Forward propagation is the network doing its job — taking raw input and producing a prediction. Every time you ask a model 'is this email spam?' or 'what digit is this?', one forward pass runs through all the layers and a number comes out the other end. Understanding exactly what happens at each step is the foundation for understanding how networks learn.

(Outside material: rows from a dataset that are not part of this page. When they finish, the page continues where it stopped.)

Computed values

OsLaGeSi in #11 / r2SCAN meta-GGA / Vzz at the La nucleus -3.83 ×10²¹ V/m² / asymmetry parameter of the electric field gradient at La 0.98 / unsigned quadrupole coupling constant (QCC) of La 19.1 MHz / position of the highest-frequency peak in the lanthanum NQR spectrum 3.66 MHz / Vzz at the Ge nucleus -9.90 ×10²¹ V/m² / asymmetry parameter of the electric field gradient at Ge 0.98
K3ScPu2S6 in C2/m / r2SCAN+rVV10 / Vzz at the Sc nucleus 0.32 ×10²¹ V/m² / asymmetry parameter of the electric field gradient at Sc 0.18 / unsigned quadrupole coupling constant (QCC) of Sc 1.70 MHz / position of the highest-frequency peak in the scandium NQR spectrum 0.362 MHz
YIr₃P (yttrium iridium phosphide) in #107 / r2SCAN meta-GGA / ωp 3.51 eV / r.m.s. Fermi speed 3.97 ×10⁵ m/s / ρλ 16.8 ×10⁻¹⁶ Ω m² / lowest free-carrier plasma energy 2.81 eV / largest principal plasma frequency 3.81 eV / resistivity × MFP along the best axis 14.3 ×10⁻¹⁶ Ω m²
Y-Mg-Pt compound YMg₂Pt₉ in #123 / r2SCAN meta-GGA / volume-normalised absorption cross-section of a small spherical particle in water over 400–700 nm 12 μm²/μm³ / volume-normalised absorption cross-section of a small spherical particle in water over 700–1350 nm 5.2 μm²/μm³
Y₂NiSb₄ (yttrium nickel antimonide) in #115 / r2SCAN+rVV10 / ωp 3.75 eV / r.m.s. Fermi speed 5.66 ×10⁵ m/s / ρλ 20.7 ×10⁻¹⁶ Ω m² / lowest free-carrier plasma energy 1.65 eV / largest principal plasma frequency 4.44 eV / resistivity × MFP along the best axis 15.0 ×10⁻¹⁶ Ω m²
Nb-Rh-Zn compound NbRh₃Zn₂ in #123 / r2SCAN meta-GGA / enthalpy of formation -0.5 eV per atom
Hf2In4Ga in P4/mbm / r2SCAN meta-GGA / Hf 5d PDOS at EF (states/eV/Hf atom) 0.82 / In 5s PDOS at EF (states/eV/In atom) 0.014 / In 5p PDOS at EF (states/eV/In atom) 0.19 / Ga 4s PDOS at EF (states/eV/Ga atom) 0.011 / Ga 4p PDOS at EF (states/eV/Ga atom) 0.19
CoV₃P₆O₂₄ in #1 / r2SCAN+U / compression modulus 62 GPa
(NH₄)₂MnCl₄·2H₂O in #121 / r2SCAN+U+rVV10 shifted to the HSE06 gap / ordinary refractive index at 589 nm 1.70 / RI at 589 nm (along c) 1.66 [experimental value: (NH4)2MnCl4(H2O)2 (phase not stated): refractive index 1.644 (at 589 nm, in the basal plane), refractive index 1.607 (at 589 nm, along c)]
HfFe₆P₄ (hafnium iron phosphide) in #187 / r2SCAN meta-GGA / dNN(Fe–P) 2.18 Å / dNN(Hf–P) 2.71 Å
TlInAl2Br8 in R-3 / r2SCAN+rVV10 / mean net atomic charge of Tl from Bader analysis 0.78 e / mean net atomic charge of In from Bader analysis 0.78 e / mean net atomic charge of Al from Bader analysis 2.36 e / mean net atomic charge of Br from Bader analysis -0.79 e
Sr-Mg-Au compound SrMg₄Au in #51 / r2SCAN meta-GGA / compression modulus 39 GPa
(NH₄)₂C₂O₄·H₂O in #18 / r2SCAN+rVV10 / E above hull 25 meV per atom / E_coh 4.16 eV per atom / ρ 1.59 g/cc
S₄I₂O₁₅ in #1 / r2SCAN+rVV10 / compression modulus 24 GPa
SrVF₇ (strontium vanadium fluoride) in #11 / r2SCAN meta-GGA / hole mass along the b-axis 3.4 m₀ / hole effective mass mh* at 19° to the [101̄] axis 8.5 m₀ / effective mass of holes in the [101] direction 12 m₀
C₂H₄N₄ in #9 / r2SCAN+rVV10 shifted to the HSE06 gap / RI (long-wavelength limit) 1.65 / ε∞ 2.72 / real refractive index (589 nm) 1.67 / long-wavelength refractive-index anisotropy 0.290 / birefringence (λ = 589 nm) 0.305 / Abbe value 47
Mn₅Si₃O₁₂ in #88 / HSE06 hybrid DFT / max. abs. magnetic moment per Mn atom (within atomic spheres) 4.41 Bohr magnetons
C10H10N2O2 in P21/c / r2SCAN+rVV10 / E above hull 230 meV per atom / E_coh 4.99 eV per atom / ρ 1.40 g/cc
MgBeSn₂P₄ (magnesium beryllium tin phosphide) in #82 / r2SCAN meta-GGA / bulk-to-shear modulus ratio 1.78 / longitudinal sound velocity vL 5.78 km/s / shear sound velocity 3.27 km/s / mean sound velocity vm 3.64 km/s / Debye temperature 385 K / minimum lattice thermal conductivity κ_min 0.87 W/m·K
ordered Ni₃Sn₀.₅Si₀.₅ in #123 / r2SCAN meta-GGA / Fermi-level DOS including spin-orbit effects 0.49 per eV per atom
Pd₂PtSb₄ (palladium platinum antimonide) in #12 / r2SCAN meta-GGA / G-modulus 36.5 GPa / E 97.5 GPa / Poisson coefficient 0.34 / ρ 9.58 g/cc / bulk modulus 98.7 GPa / A^U 0.65
Sc-Hf-Ni compound ScHfNi₁₀ in #47 / r2SCAN meta-GGA / Fermi-level DOS including spin-orbit effects 0.73 per eV per atom / cohesive energy with SOC 4.90 eV per atom
Ca₂Rh₄IrB₄ (calcium rhodium iridium boride) in #69 / r2SCAN meta-GGA / ωp 3.51 eV / r.m.s. Fermi speed 4.10 ×10⁵ m/s / ρλ 19.3 ×10⁻¹⁶ Ω m² / lowest free-carrier plasma energy 2.93 eV / largest principal plasma frequency 3.99 eV / resistivity × MFP along the best axis 16.2 ×10⁻¹⁶ Ω m²
TmOsB₂ (thulium osmium boride) in #62 / r2SCAN meta-GGA / volume-normalised absorption cross-section of a small spherical particle in water over 400–700 nm 12 μm²/μm³ / volume-normalised absorption cross-section of a small spherical particle in water over 700–1350 nm 4.6 μm²/μm³
In₂MnBr₆Cl₂ in #12 / HSE06 hybrid DFT / calculated smallest valence-to-conduction band separation at the same k-point 3.40 eV
C9H10N2O4 in P-1 / r2SCAN+rVV10 / smallest carbon–carbon separation d_min 1.37 Å
Sc4InSnC2 in P-6m2 / r2SCAN meta-GGA / CIE L* 76 / CIE 1976 a* coordinate -1 / b* 12 / CIELAB chroma 12
Ti-Ta compound Ti₂Ta in #191 / r2SCAN meta-GGA / unscreened Drude plasma energy 3.56 eV / smallest principal value of unscreened ħω_p 3.22 eV / lowest plasmon energy ħω_pl 9.42 eV / αs (opaque sample) 41 % / fraction of daylight transmitted by a 10-nm-thick film 18 % / hyperbolic bandwidth 0.00 eV
Bi₄As₃S in #6 / r2SCAN+rVV10 / ρ 8.41 g/cc
C14H11ClN2O in P-1 / r2SCAN+rVV10 / effective mass of electrons at an angle of 17° to the normal of the ab plane 2.1 m₀ / me* at 22° from [11̄0] 10 m₀ / effective mass of electrons at an angle of 17° to the crystallographic a axis 36 m₀
Pt₅ZnAs (platinum zinc arsenide) in #123 / r2SCAN meta-GGA / G-modulus 73.0 GPa / E 197 GPa / Poisson coefficient 0.35 / ρ 16.9 g/cc / bulk modulus 214 GPa / A^U 0.38
Ag₂BeSnTe₄ (silver beryllium tin telluride) in #121 / r2SCAN+rVV10 / mean net atomic charge of Ag from Bader analysis 0.13 e / mean net atomic charge of Be from Bader analysis 1.54 e / mean net atomic charge of Sn from Bader analysis 0.82 e / mean net atomic charge of Te from Bader analysis -0.65 e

Step 1: The weighted sum (z)
For neuron j in layer l, given activations aˡ⁻¹ from the previous layer:
zʲˡ = Σᵢ (wʲⁱˡ · aⁱˡ⁻¹) + bʲˡ
Expanded for a 3-input neuron:
z = w₁·x₁ + w₂·x₂ + w₃·x₃ + b
In matrix form for a whole layer:
z = W·a + b
where W is the weight matrix, a is the input vector, b is the bias vector.z is called the pre-activation or logit — the raw score before squashing
Step 2: The activation (a)
Apply the activation function element-wise to z:
aˡ = f(zˡ)
For ReLU hidden layers:
a = max(0, z) → negative values clipped to 0
For sigmoid output (binary classification):
a = 1/(1+e⁻ᶻ) → output squashed to (0,1) = probability
Example (one hidden neuron):
z = 0.8×0.8 + (−0.3)×0.2 + 0.5×(−0.5) + 0.1
z = 0.64 − 0.06 − 0.25 + 0.1 = 0.43
a = ReLU(0.43) = 0.43 ← this fires and passes to next layerActivation squashes the raw score into a range — stopping gradients from exploding, adding non-linearity
Step 3: Repeat for each layer
- Start: a⁰ = input features (x₁, x₂, ..., xₙ)

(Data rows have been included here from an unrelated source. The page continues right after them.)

DFT results

compound & symmetry & system & method & remark & result & measured \\
\hline
alpha-LiMgP & - & -0.5% uniaxial strain along [110] & HSE06@PBE & - & calculated minimum vertical band gap 3.349 eV & - \\
KBiO$_{2}$ & No. 166 & - & PBE+D4 & - & hole eff. mass (directional harmonic avg.) 2.489 m_0; G$_{Hill}$ 39.16 GPa; E$_{Hill}$ 99.16 GPa; elastic stiffness coefficient c$_{11}$ 139.4 GPa; elastic stiffness coefficient c$_{12}$ 47.53 GPa & - \\
Se3As2S11 & P-1 & +1.6% uniaxial strain along [001], other dimensions held & PBE+D3(BJ) & - & calculated minimum vertical band gap 0.922 eV & - \\
KW$_{3}$O$_{9}$ & No. 183 & - & DFT (PBE) & - & density of states within about 0.4 eV of the Fermi energy 0.130 states/eV per atom & - \\
GaRu$_{2}$Al & No. 225 & - & DFT (r2SCAN) & - & density of states within about 0.2 eV of the Fermi energy 0.794 states/eV per atom; average electron speed at the Fermi level 5.228 10⁵ m/s; G$_{Hill}$ 112.8 GPa; E$_{Hill}$ 290.0 GPa; elastic stiffness coefficient c$_{11}$ 341.0 GPa; elastic stiffness coefficient c$_{12}$ 166.8 GPa & - \\
BaPbHf$_{2}$O$_{6}$ & No. 38 & - & DFT (PBEsol) & - & lowest Γ-point phonon frequency excluding acoustic modes (imaginary reported as negative) -28.56 cm^-1; orientationally averaged electronic relative permittivity ε$_{r}$,∞ 5.346; n$_{∞}$ (orientational average) 2.312 & - \\
face-centered cubic ruthenium & - & - & DFT (PBEsol) & - & bulk modulus 348 GPa & Ru (hcp, P63/mmc): bulk modulus = 320.8 GPa \\
Mn$_{4}$ZnO$_{8}$ & No. 12 & +0.8% biaxial strain in the (001) plane & DFT (PBE) & - & cell parameter a 10.08 angstrom; b-axis lattice constant 5.902 angstrom; c lattice constant 6.033 angstrom; crystal density 4.602 g cm⁻³; mean nearest-neighbour distance 1.949 angstrom; min. O–1NN distance 1.915 angstrom & - \\
Zr$_{4}$Cu$_{4}$HgGe & No. 65 & +0.5% biaxial strain in the (010) plane & SevenNet-0 (machine-learned potential) & - & strain-induced change in total energy 0.397 meV per atom; mean in-plane stress σ$_{∥}$ (positive = tensile) 0.729 GPa & - \\
RbAsTe2 & P4/mbm & - & DFT (r2SCAN) & - & crystal density 4.800 g cm⁻³; mean nearest-neighbour distance 3.014 angstrom; cell parameter a 8.629 angstrom; c lattice constant 3.862 angstrom; mean distance between the rubidium site and the 14 closest atoms 3.937 angstrom & - \\
HgZnTe2 & R3m & +1% biaxial strain in the (11-20) plane & DFT (PBEsol) & - & strain-induced change in total energy 1.428 meV per atom; mean in-plane stress σ$_{∥}$ (positive = tensile) 0.778 GPa & - \\
HfTi3N4 & C2/m & +4.5% biaxial strain in the (001) plane & GFN1-xTB (tight binding) & - & strain-induced change in total energy 42.63 meV per atom; mean in-plane stress σ$_{∥}$ (positive = tensile) 14.31 GPa & - \\
Y$_{2}$ScInN$_{4}$ & No. 66 & - & DFT (r2SCAN) & - & enthalpy of formation -1.51 eV per atom & - \\
cubic Ag2O & Pn-3m & - & SevenNet-l3i5 (machine-learned potential) & - & elastic stiffness coefficient c$_{11}$ 70.73 GPa; elastic stiffness coefficient c$_{12}$ 72.64 GPa; elastic stiffness coefficient c$_{44}$ 1.12 GPa & - \\
roquesite (copper indium sulfide) & - & -2% biaxial strain in the (100) plane & PET-OMat-S (machine-learned potential) & - & volume per atom 21.4 A^3/atom & unstrained CuInS2 (I-42d): volume = 21.20 Å³/atom (diffraction) \\
nickel chromate & No. 62 & - & DFT (PBEsol) & - & enthalpy of formation -1.41 eV per atom & - \\
WMo3SSe7 & - & sheet, +2% biaxial strain in its plane & LAK & doubtful & EA 4.41 eV & - \\
NbMoS3Se & P3m1 & - & PBE+D3(BJ) & - & density of states within about 0.2 eV of the Fermi energy 0.453 states/eV per atom & - \\
YZnGaO$_{4}$ & No. 160 & -0.8% biaxial strain in the (10-10) plane & BLYP & doubtful & hole eff. mass (directional harmonic avg.) 1.691 m_0 & - \\
Gd$_{2}$Pd$_{2}$In & No. 127 & - & PBE+U & - & enthalpy of formation -0.81 eV per atom & - \\
Ti$_{12}$In$_{2}$TlSn & No. 187 & +2.25% uniaxial strain along [0001], other dimensions held & PW91 & doubtful: it includes the strain energy of another functional's geometry & strain-induced change in total energy -5.346 meV per atom & - \\
GeSnS4 & - & sheet & PBE+D3(BJ) & - & EA 5.78 eV & - \\
Mg$_{2}$CdZn$_{3}$O$_{6}$ & No. 156 & -1.2% biaxial strain in the (11-20) plane & HSE03 & - & calculated E$_{gap}$ 2.84 eV & - \\
lead metastannate & No. 38 & - & DFT (PBEsol) & - & volume per atom 13.8 A^3/atom & PbSnO3 (Fd-3m): volume = 15.39 Å³/atom (diffraction) \\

- Layer 1: z¹ = W¹·a⁰ + b¹ → a¹ = ReLU(z¹)
- Layer 2: z² = W²·a¹ + b² → a² = ReLU(z²)
- Output: z³ = W³·a² + b³ → ŷ = σ(z³) (binary) or softmax(z³) (multi-class)
- Each layer's output aˡ becomes the input to layer l+1 — information flows strictly left to right
What about the dead ReLU neuron?
When a hidden neuron's pre-activation z ≤ 0, its ReLU output is exactly 0. This neuron contributes nothing to the forward pass — it is silent. Its weights are not updated during backpropagation either (gradient = 0 flows back through it). If many inputs consistently give z ≤ 0 for a neuron, it 'dies'. This is harmless for a few neurons but damaging if a large fraction of the hidden layer goes dead.